## [Work required]
Using the neural networks notes below, answer these questions.
(a) Which three components are listed for an artificial neuron?
(b) What kind of graph should the picture be?
(c) Which activation function is given for the 3 layer neural network?
*** Opening of Passage ***
# Notes - Machine Learning MT23, Neural networks

### Flashcards

What are the components of an artificial neuron / unit, and how are these components combined to find the output given an input $\pmb x \in \mathbb R^D$?

- Activation function: $f : \mathbb R \to \mathbb R$
- Weights: $\pmb w \in \mathbb R^D$
- Bias: $b \in \mathbb R$

Then output is given by

\[f(b + \pmb w^T \pmb x)\]Suppose we have the $i$-th artificial neuron in layer $l$ with

- Activation function: $f : \mathbb R \to \mathbb R$
- Weights: $\pmb w _ i^l = (w _ {i1}^l, w _ {i2}^l, \ldots, w _ {in _ {l-1}\,}^l) \in \mathbb R^D$
- Bias: $b^l _ i \in \mathbb R$
- Number of units in previous layer: $n _ {l-1}$

Can you define the pre-activation $z _ i^l$ and the activation $a _ i^l$, given the activations in the previous layer $\pmb a^{l-1}$, and draw a picture to represent this?

The picture should be a directed graph.

What is a multiliayer perceptron, and why is this name misleading?

Any neural network with more than one layer, and the units do not have to be perceptrons.

Suppose we have a 3 layer neural network. If

- $\pmb z^l$ denotes the pre-activations for each unit in layer $l$
- $\pmb a^l$ denotes the activations for each unit in layer $l$
- $n^l$ denotes the number of units in layer $l$
- $\pmb W^l$ is the $n _ l \times n _ {l-1}$ matrix with rows consisting of weights of for each unit
- $\tanh$ is the activation function

Can you give a formula for $\pmb y$, the final output of the neural network, given input $\pmb x$ (i.e. the “forward equations” in this case)?
*** Close of Passage ***
*** Opening of Supplied data ***
How well do first-principles methods describe rock-salt MnO (Fm-3m)?

C44
- calculated, r2SCAN+U: 77.8 GPa
- expt.: 78 GPa (manganosite, single crystal, 298 K)
- expt.: 79 GPa

Lattice thermal conductivity at 300 K
- calculated, r2SCAN+U: 14 W/(m K)
- expt.: 0.1 W/(cm K), or 10 W/(m K) (thermal conductivity, single crystal, 310 K, Verneuil-grown, unannealed)

TO phonon
- calculated, MS2: 222 cm⁻¹
- calculated, LAK: 232 cm⁻¹
- calculated, B3LYP: 220 cm⁻¹
- calculated, HSEsol: 259 cm⁻¹
- calculated, r2SCANh: 255 cm⁻¹
- calculated, revPBE: 161 cm⁻¹
- calculated, BLYP: 141 cm⁻¹
- calculated, SCAN: 245 cm⁻¹
- calculated, r²SCAN: 236 cm⁻¹
- calculated, BEEF-vdW: 178 cm⁻¹
- calculated, HSE: 247 cm⁻¹
- calculated, r2SCAN+D4: 239 cm⁻¹
- calculated, PBE0: 247 cm⁻¹
- calculated, r2SCAN+rVV10: 245 cm⁻¹
- expt.: 268 cm⁻¹ (298 K, infrared absorption)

How well do first-principles methods describe Tl3Al13S21 (Cm)?

### Volume
| source | value | notes |
|---|---|---|
| hybrid DFT (HSE06) | 23.62 Å³/atom | calculated |
| DFT (r2SCAN) | 23.3 Å³/atom | calculated |
| expt. | 22.85 Å³/atom | 295 K, diffraction |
zircon-type GdCrO4: calculated and measured properties

Net moment
- measured: 1.312 μB (saturation moment per atom, powder, 4 K, SQUID magnetometry at 9 T)
- calculated, r²SCAN+U: 1.333 μB/atom
- calculated, DFT (PBE): 1 μB/atom
- calculated, DFT (r2SCAN): 1.333 μB/atom
- calculated, hybrid DFT (HSE06): 1.333 μB/atom
- calculated, DFT (PBEsol): 1.333 μB/atom
- calculated, HSE12s: 1.333 μB/atom
- calculated, PBEsol+SOC: 1.326 μB/atom

Lattice constant c
- measured: 6.315 Å (diffraction)
- calculated, DFT (PBEsol): 6.256 Å

Volume
- measured: 13.66 Å³/atom (diffraction)
- calculated, DFT (r2SCAN): 13.57 Å³/atom
- calculated, DFT (PBEsol): 13.37 Å³/atom
- calculated, MACE-MPA-0 (machine-learned potential): 14.11 Å³/atom
- calculated, DFT (PBE): 13.91 Å³/atom
- calculated, r²SCAN+U: 13.6 Å³/atom

Lattice constant a
- measured: 7.204 Å (diffraction)
- calculated, DFT (PBEsol): 7.163 Å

Heusler Au2ZrIn: theory against experiment

Volume. Calculations give 18.43 Å³/atom with DFT-LDA, 19.34 Å³/atom with HSE06 hybrid DFT, 19.39 Å³/atom with r2SCAN meta-GGA, 18.9 Å³/atom with AM05, 19.22 Å³/atom with HISS, 18.92 Å³/atom with PET-OMAD-S (machine-learned potential), 19.05 Å³/atom with SCAN, 19.97 Å³/atom with SevenNet-l3i5 (machine-learned potential), 19.14 Å³/atom with r²SCAN+rVV10, 19.82 Å³/atom with GGA-PBE, 18.95 Å³/atom with GGA-PBEsol, 19.04 Å³/atom with WC and 21.81 Å³/atom with vdW-DF2. Measurements give 19.05 Å³/atom (diffraction).

Lattice constant a. Calculations give 6.77 Å with r2SCAN meta-GGA and 6.717 Å with GGA-PBEsol. In the lab it is 6.73 Å (diffraction).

How well do first-principles methods describe CsCl-type ScCu?

Lattice constant a. Calculations give 3.211 Å with PBEsol, 3.239 Å with r2SCAN, 3.271 Å with BEEF-vdW, 3.286 Å with revPBE, 3.228 Å with optB86b-vdW, 3.203 Å with PBE+D3, 3.259 Å with PBE, 3.315 Å with vdW-DF2, 3.282 Å with LAK, 3.263 Å with PBE0, 3.166 Å with LDA, 3.266 Å with HSE06, 3.225 Å with r2SCAN+rVV10 and 3.212 Å with r2SCAN+D3. In the lab it is 3.257 Å (experimental lattice constant quoted from earlier work).

Superconducting temperature. Calculations give 0.81 K with r2SCAN, by McMillan's formula, 0.67 K with r2SCAN, 0.5 K with anisotropic Eliashberg theory in PBEsol, 0.83 K with r2SCAN, by Allen and Dynes formula and 0.4 K with isotropic Eliashberg theory in PBEsol. Experiment gives 0.47 K (CsCl type).

Band gap. Calculations give 0.00 eV with AM05, 0.00 eV with PBEsol, 0.00 eV with WC, 0.00 eV with PBE, 0.00 eV with r2SCAN, 0.00 eV with rSCAN, 0.00 eV with LDA+SOC, 0.00 eV with PW91, 0.00 eV with MS2, 0.00 eV with rev-vdW-DF2, 0.00 eV with revPBE, 0.00 eV with optB88-vdW, 0.00 eV with PBEsol+SOC and 0.00 eV with LDA. Measurements give 0 eV (CsCl type, a metal, no gap).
Benchmark for C12H6O3 (C2/c)

### Volume
| source | value | notes |
|---|---|---|
| r2SCAN+rVV10 | 9.55 Å³/atom | calculated |
| expt. | 10.12 Å³/atom | 200 K, diffraction |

How well do first-principles methods describe RbY3F10 (P63mc)?

Volume: experiment: 13.91 Å³/atom (293 K, diffraction) | calculated: DFT-r2SCAN 13.9 Å³/atom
How well do first-principles methods describe Cu2V2O7 (C2/c)?

Density: calculated: r2SCAN+U 4.28 g/cm³; DFT (r2SCAN) 4.26 g/cm³ | expt.: 3.86 g/cm³ (β (ziesite), measured specific gravity, synthetic); 3.869 g/cm³ (β (ziesite), calculated from X-ray cell)
Volume: calculated: DFT (r2SCAN) 12.09 Å³/atom; r2SCAN+U 12.02 Å³/atom | expt.: 13.30 Å³/atom (diffraction)
Band gap: calculated: r2SCAN+U 1.61 eV; DFT (r2SCAN) 0.96 eV; hybrid DFT (HSE06) 2.77 eV | expt.: 2.22 eV (powder, diffuse reflectance)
orthorhombic CaSnO3: calculated and measured properties

Density
- calculated, DFT-PBE: 5.351 g/cm³
- calculated, r²SCANh: 5.6 g/cm³
- calculated, DFT-HSE06: 5.57 g/cm³
- calculated, r²SCAN+rVV10: 5.6 g/cm³
- calculated, DFT (LDA): 5.7 g/cm³
- calculated, DFT-r2SCAN: 5.55 g/cm³
- calculated, r²SCAN+U: 5.55 g/cm³
- lab: 5.572 g/cm³ (perovskite type, X-ray cell volume)

Bulk modulus
- calculated, PBE0: 168 GPa
- calculated, revPBE+D3: 147 GPa
- calculated, r²SCANh: 173 GPa
- calculated, DFT-PBEsol: 156 GPa
- calculated, DFT (LDA): 171 GPa
- calculated, PET-MAD, Reuss's bound at 300 K, on a structure that the potential relaxed and DFT didn't: 153 GPa
- calculated, PET-OMat, Reuss's bound at 300 K, on a structure that the potential relaxed and DFT didn't: 134 GPa
- calculated, DFT-HSE06: 167 GPa
- calculated, HSE06+D3: 177 GPa
- calculated, DFT-r2SCAN: 166 GPa
- calculated, vdW-DF2: 130 GPa
- calculated, rVV10: 144 GPa
- calculated, optB88-vdW: 150 GPa
- calculated, DFT-PBE: 143 GPa
- lab: 166 GPa (powder, ultrasonic interferometry)
- lab: 163 GPa (high-pressure diffraction)
- lab: 167.2 GPa (powder, ultrasonic interferometry)

Longitudinal speed of sound
- calculated, DFT-r2SCAN: 7.17 km/s
- lab: 6.97 km/s (orthorhombic, polycrystal)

NH4YbP2O7 (P21/c): theory against experiment

Volume
- calculated, r2SCAN: 11.45 Å³/atom
- experiment: 11.53 Å³/atom (120 K, diffraction)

Benchmark for K2Hg3Sn2S8 (C2)

Band gap. Calculations give 1.60 eV with r²SCAN+D3(BJ), 1.27 eV with DFT-PBEsol and 2.89 eV with PBE0@PBE. Experiment gives 2.5 eV (β, monoclinic).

Benchmark for Li2C6H4O8S2·4H2O (P-1)

Volume
- calculated, r²SCAN+rVV10: 8.82 Å³/atom
- lab: 9.38 Å³/atom (295 K, diffraction)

How well do first-principles methods describe CoFeO(PO4) (Pnma)?

### Volume
| source | value | notes |
|---|---|---|
| experiment | 10.90 Å³/atom | diffraction |
| r2SCAN+U | 10.97 Å³/atom | calculated |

Lattice constant a, by material and method

SmAg2Ge2 (I4/mmm)
- calculated, GGA-PBEsol: 4.283 Å
- measured: 4.226 Å (powder X-ray diffraction of crushed crystals)
- measured: 4.231 Å (single crystal, 295 K, single-crystal X-ray diffraction)

SrRu4Sb12 (Im-3)
- calculated, r²SCAN: 9.356 Å
- measured: 9.289 Å (filled skutterudite)

Ni2Zn3Si (Fd-3m)
- calculated, GGA-PBE: 10.73 Å
- measured: 10.718 Å (eta (unfilled Ti2Ni type))

LiCrTe2 (P-3m1)
- calculated, GGA-PBEsol: 3.989 Å
- measured: 3.967 Å (4 K, time-of-flight neutron powder diffraction)
- measured: 3.965 Å (1.8 K, neutron powder diffraction)
- measured: 3.949 Å (powder, 300 K, synchrotron X-ray diffraction)
- measured: 3.951 Å (175 K, neutron powder diffraction)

Lattice constant a: calculated and measured

Sr2IrO4 (I4/mmm): calculated: r²SCAN 3.913 Å; PBEsol 3.907 Å; PBE 3.955 Å | expt.: 3.89 Å (K2MgF4 type)
Sr7Au3 (P63mc): calculated: r²SCAN 11.09 Å | expt.: 11.07 Å (diffraction)
Sm2Co7B3 (P6/mmm): calculated: PBE 5.09 Å | expt.: 5.109 Å (diffraction); 5.088 Å (298 K)
ZrW2 (Fd-3m): calculated: PBE 7.649 Å; PBEsol 7.579 Å; r²SCAN 7.636 Å | expt.: 7.6 Å (MgCu2 type); 7.621 Å (C15); 7.619 Å (MgCu2 type (C15))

Benchmark for CuGaCr4S8 (F-43m)

Lattice constant a: calculated: DFT-PBE 9.976 Å | measured: 9.92 Å (A-site-ordered spinel (breathing pyrochlore), 300 K, synchrotron powder XRD); 9.907 Å (cubic breathing pyrochlore (A-site ordered spinel), 35 K, powder XRD)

Highest zone-center phonon (calculated without LO-TO splitting), by material and method

defect chalcopyrite CdAl2S4 (I-4): calculated: r2SCAN 449 cm⁻¹; PBEsol 445 cm⁻¹; PBE 431.5 cm⁻¹ | measured: 449 cm⁻¹ (single crystal, Raman scattering)
betaII-Li3VO4: calculated: PBE 821.1 cm⁻¹; PBEsol 843.6 cm⁻¹; r2SCAN 852 cm⁻¹ | measured: 884 cm⁻¹ (powder, infrared absorption)
TbMnO3 (Pnma): calculated: HSE06 678 cm⁻¹; LDA 617 cm⁻¹; r2SCAN 649 cm⁻¹ | measured: 644.4 cm⁻¹ (orthorhombic perovskite, single crystal, 300 K, far-infrared reflectivity)
scheelite-type BaWO4 (I41/a): calculated: LDA 932 cm⁻¹; PBE 904 cm⁻¹; r2SCAN 938 cm⁻¹ | measured: 926 cm⁻¹ (scheelite, single crystal, 300 K, Raman scattering); 925 cm⁻¹ (spontaneous Raman)
hexagonal La2O3 (P-3m1): calculated: HSE06 449 cm⁻¹; LDA 448.2 cm⁻¹; PBEsol 438.8 cm⁻¹ | measured: 408 cm⁻¹ (single crystal, Raman spectroscopy)
Na2PtC2 (P-3m1): calculated: r2SCAN+rVV10 1858 cm⁻¹; r2SCAN 1854 cm⁻¹ | measured: 1845 cm⁻¹ (powder, Raman)
huntite-type NdFe3(BO3)4: calculated: r2SCAN+U 1305 cm⁻¹ | measured: 1302 cm⁻¹ (powder, IR absorption in KBr)
TiS3 (P21/m): calculated: PBEsol 537 cm⁻¹; LDA 532 cm⁻¹; PBE0 595 cm⁻¹ | measured: 559 cm⁻¹ (type B, Ag diatomic stretching mode, Raman scattering); 556 cm⁻¹ (monoclinic, 300 K, Raman spectroscopy)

Volume, by material and method

Er5Sb3 (Pnma). Measurements give 26.66 Å³/atom (diffraction). Calculations give 26.64 Å³/atom with r2SCAN+rVV10.

PbAs2O4 (P21/c). Experiment gives 16.76 Å³/atom (diffraction). Calculations give 16.44 Å³/atom with r2SCAN+rVV10 and 17.44 Å³/atom with r²SCAN.

Gd8CrTe13Cl (Cmc21). In the lab it is 28.62 Å³/atom (153 K, diffraction). Calculations give 28.87 Å³/atom with r2SCAN+rVV10.

NH4H2PO2 (Cmme). Measurements give 8.51 Å³/atom (diffraction) and 8.55 Å³/atom (173 K, diffraction). Calculations give 9.87 Å³/atom with PBE, 8.17 Å³/atom with r2SCAN+D4 and 8.08 Å³/atom with r2SCAN+rVV10.

CuC5NH5Cl3 (P-1). Experiment gives 12.58 Å³/atom (293 K, diffraction). Calculations give 12.01 Å³/atom with r2SCAN+rVV10.

CsCuS6 (P-1). Measurements give 25.24 Å³/atom (diffraction). Calculations give 24.92 Å³/atom with PBEsol, 28.22 Å³/atom with PBE0 and 22.84 Å³/atom with LDA.

nepheline (NaAlSiO4). Measurements give 13.09 Å³/atom (diffraction). Calculations give 12.57 Å³/atom with r²SCAN and 12.14 Å³/atom with r2SCAN+rVV10.

antiperovskite Sc3PbB. In the lab it is 19.75 Å³/atom (diffraction). Calculations give 20.55 Å³/atom with PBE, 20.38 Å³/atom with r²SCAN and 19.86 Å³/atom with PBEsol.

NH4SCN (P21/c): calculated and measured properties

### Formation energy
| source | value | notes |
|---|---|---|
| r2SCAN+rVV10 | -0.221 eV/atom | calculated |
| expt. | -18.8 kcal/mol, or -0.102 eV/atom | formation enthalpy, single crystal, 298 K |
| expt. | -20 kcal/mol, or -0.108 eV/atom | formation enthalpy, thiocyanate, single crystal |

### Density
| source | value | notes |
|---|---|---|
| HSE06+D3 | 1.328 g/cm³ | calculated |
| r2SCAN+rVV10 | 1.38 g/cm³ | calculated |
| expt. | 1.3 g/cm³ | monoclinic |
| expt. | 1305 kg/m³, or 1.305 g/cm³ | 293 K |

### Volume
| source | value | notes |
|---|---|---|
| PET-MAD-S 1.6+D3(BJ) (machine-learned potential) | 11.4 Å³/atom | calculated |
| HSE06+D3 | 11.88 Å³/atom | calculated |
| r2SCAN+D3(BJ) | 11.48 Å³/atom | calculated |
| r2SCAN+D4 | 11.57 Å³/atom | calculated |
| rVV10 | 11.64 Å³/atom | calculated |
| MACE-MPA-0+D3(BJ) (machine-learned potential) | 11.62 Å³/atom | calculated |
| r2SCAN+rVV10 | 11.42 Å³/atom | calculated |
| expt. | 11.88 Å³/atom | diffraction |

Benchmark for Gd3Sb5O12 (I-43m)

Volume
- calculated, r²SCAN: 16.13 Å³/atom
- experiment: 15.99 Å³/atom (diffraction)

Zn2NCl (Pna21): theory against experiment

### Band gap
| source | value | notes |
|---|---|---|
| r2SCAN | 2.62 eV | calculated |
| TASK | 3.45 eV | calculated |
| an optimally tuned hybrid with spin-orbit coupling | 4.13 eV | calculated |
| PBEsol | 2.09 eV | calculated |
| HSE06 | 3.54 eV | calculated |
| rev-vdW-DF2 | 2.16 eV | calculated |
| G0W0 with spin-orbit coupling | 4.12 eV | calculated |
| r2SCAN+rVV10 | 2.50 eV | calculated |
| PBE | 2.16 eV | calculated |
| PBE+D3 | 2.16 eV | calculated |
| experiment | 3.21 eV | - |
Benchmark for ZrGa3 (I4/mmm)

Lattice constant c. Calculations give 9.174 Å with DFT-PBE, 9.039 Å with DFT-PBEsol and 9.114 Å with DFT (r2SCAN). Experiment gives 8.729 Å (diffraction).

Volume. Calculations give 16.87 Å³/atom with OFR2, 16.91 Å³/atom with MS2, 17.9 Å³/atom with optB88-vdW, 17.04 Å³/atom with SCAN, 16.4 Å³/atom with DFT (LDA), 17.28 Å³/atom with hybrid DFT (HSE06), 17.62 Å³/atom with SevenNet-0 (machine-learned potential), 17.65 Å³/atom with PET-OMat-S (machine-learned potential), 17.16 Å³/atom with PET-MAD-S 1.6 (machine-learned potential), 17.19 Å³/atom with DFT (r2SCAN), 17.39 Å³/atom with MACE-MPA-0 (machine-learned potential), 17.61 Å³/atom with DFT-PBE, 17.66 Å³/atom with SevenNet-l3i5 (machine-learned potential) and 16.86 Å³/atom with DFT-PBEsol. Experiment gives 17.21 Å³/atom (diffraction).

Lattice constant a. Calculations give 3.917 Å with DFT-PBE, 3.864 Å with DFT-PBEsol and 3.882 Å with DFT (r2SCAN). In the lab it is 3.971 Å (diffraction).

How well do first-principles methods describe KLa5C2Cl10 (P21/c)?

### Volume
| source | value | notes |
|---|---|---|
| r²SCAN+rVV10 | 26.36 Å³/atom | calculated |
| expt. | 26.64 Å³/atom | diffraction |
Sb4O5Br2 (P21/c): theory against experiment

### Volume
| source | value | notes |
|---|---|---|
| r2SCAN+rVV10 | 20.53 Å³/atom | calculated |
| r2SCAN | 21.2 Å³/atom | calculated |
| rev-vdW-DF2 | 21.12 Å³/atom | calculated |
| measured | 20.61 Å³/atom | 293 K, diffraction |

### Band gap
| source | value | notes |
|---|---|---|
| DD-r2SCANH with spin-orbit coupling | 3.62 eV | calculated |
| r2SCAN | 2.71 eV | calculated |
| HSE06 | 3.15 eV | calculated |
| rev-vdW-DF2 | 2.34 eV | calculated |
| r2SCAN+rVV10 | 2.59 eV | calculated |
| measured | 3.4 eV | powder, UV-vis absorption edge |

Benchmark for C8H4Cu3N7 (C2/c)

Volume. Measurements give 11.45 Å³/atom (298 K, diffraction). Calculations give 10.82 Å³/atom with r2SCAN+rVV10.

C7H13N3 (P-1): theory against experiment

Volume. Calculations give 7.54 Å³/atom with r2SCAN+rVV10. Measurements give 8.21 Å³/atom (213 K, diffraction).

Benchmark for Os2Si3 (Pbcn)

Volume: calculated: revPBE+D3 13.68 Å³/atom; BEEF-vdW 14.23 Å³/atom; r2SCAN+D4 13.91 Å³/atom; OFR2 13.98 Å³/atom; hybrid DFT (HSE06) 13.81 Å³/atom; optB86b-vdW 14.16 Å³/atom; DFT (r2SCAN) 14.02 Å³/atom; revPBE 14.37 Å³/atom; AM05 13.81 Å³/atom; PBE0 13.84 Å³/atom; vdW-DF3-opt2 14.14 Å³/atom; DFT-PBE 14.25 Å³/atom; DFT-PBEsol 13.92 Å³/atom; DFT (LDA) 13.7 Å³/atom | measured: 13.74 Å³/atom (diffraction)
Density: calculated: DFT-PBEsol 11.06 g/cm³; DFT (r2SCAN) 11.01 g/cm³ | measured: 11.15 g/cm³ (orthorhombic, X-ray density)
Band gap: calculated: PBE+D3 0.85 eV; DFT-PBE 0.84 eV; OFR2 0.83 eV; vdW-DF2 0.80 eV; revPBE 0.85 eV; hybrid DFT (HSE06) 1.43 eV; DFT (r2SCAN) 0.95 eV; rVV10 0.83 eV; optB88-vdW 0.81 eV; LAK 1.00 eV; DFT-PBEsol 0.83 eV; DFT (LDA) 0.81 eV; r2SCAN+rVV10 0.95 eV; PBE0 2.13 eV | measured: 2.3 eV (Ru2Si3 type, orthorhombic, 300 K, direct)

Benchmark for zinc-blende HgSe (F-43m)

Shear modulus: lab: 14.8 GPa (isotropic average of measured elastic constants) | calculated: PBEsol+D3(BJ) 11.37 GPa; DFT-PBE 13.71 GPa; DFT (LDA) 14.86 GPa; PBE0 16.3 GPa; DFT-HSE06 16 GPa; DFT-r2SCAN 13.71 GPa; r²SCAN+D4 13 GPa; OFR2 13 GPa; r²SCAN+D3(BJ) 12.38 GPa; BEEF-vdW 11.5 GPa; SCAN 13.64 GPa; PET-MAD-S 1.6+D3(BJ) (machine-learned potential) 11.68 GPa; AM05 15.15 GPa; DFT-PBEsol 14.3 GPa
Poisson's ratio: lab: 0.361 (isotropic average of measured elastic constants) | calculated: OFR2 0.383; DFT-PBEsol 0.372; r²SCAN+D3(BJ) 0.39; DFT-r2SCAN 0.374; PBE0 0.356; PET-MAD-S 1.6+D3(BJ) (machine-learned potential) 0.388; PET-OMat-S (machine-learned potential) 0.334; rev-vdW-DF2 0.38; BLYP 0.329; DFT (LDA) 0.381; DFT-HSE06 0.355; optB86b-vdW 0.385; DFT-PBE 0.353; revPBE+D3 0.397
TO phonon: lab: 130 cm⁻¹; 121 cm⁻¹ (cubic) | calculated: DFT (LDA) 132 cm⁻¹; PBE0 118 cm⁻¹; vdW-DF3-opt2 119 cm⁻¹; rev-vdW-DF2 117 cm⁻¹; PET-MAD, harmonic, on a structure that the potential relaxed and DFT didn't 111 cm⁻¹; PET-OMAD, harmonic, on a structure that the potential relaxed and DFT didn't 125 cm⁻¹; PET-OMat, harmonic, on a structure that the potential relaxed and DFT didn't 115 cm⁻¹; SCAN 109 cm⁻¹; DFT-PBE 110 cm⁻¹; DFT-HSE06 119 cm⁻¹; MS2 113 cm⁻¹; vdW-DF-cx 122 cm⁻¹; DFT-PBEsol 124 cm⁻¹; r²SCANh 117 cm⁻¹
Benchmark for Cs2KCoF6 (Fm-3m)

Lattice constant a: measured: 8.998 Å (cubic elpasolite); 8.97 Å (powder, X-ray diffraction) | calculated: r2SCAN 8.986 Å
CaCo2As2 (I4/mmm): calculated and measured properties

Plasma energy: calculated: r2SCAN 4.18 eV | lab: 3.22 eV (single crystal, in the basal plane, 300 K, ab-plane reflectance)
Lattice constant c: calculated: r2SCAN 10.1 Å; PBEsol 10.1 Å; PBE 10.27 Å | lab: 10.273 Å (ThCr2Si2-type collapsed tetragonal, x-ray diffraction)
Benchmark for C21H15BiO6 (R3)

Volume. Measurements give 10.52 Å³/atom (295 K, diffraction). Calculations give 9.8 Å³/atom with r2SCAN+rVV10.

How well do first-principles methods describe EuYbSi4N7 (P63mc)?

### Volume
| source | value | notes |
|---|---|---|
| r2SCAN | 11.63 Å³/atom | calculated |
| expt. | 11.62 Å³/atom | 293 K, diffraction |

Benchmark for M-TbTaO4

Band gap: calculated: DFT (r2SCAN) 0.51 eV; HISS 5.84 eV; HSE12 5.32 eV; hybrid DFT (HSE06) 4.56 eV | expt.: 4.0 eV (optical transmittance)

How well do first-principles methods describe V3Al (Fm-3m)?

Lattice constant a. Calculations give 5.988 Å with PBEsol and 6.029 Å with r2SCAN. In the lab it is 6.144 Å (D03 (pseudo-Heusler), synchrotron x-ray diffraction).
*** Close of Supplied data ***
## [Task response]
(a) An activation function, weights and a bias.
(b) A directed graph.
(c) tanh.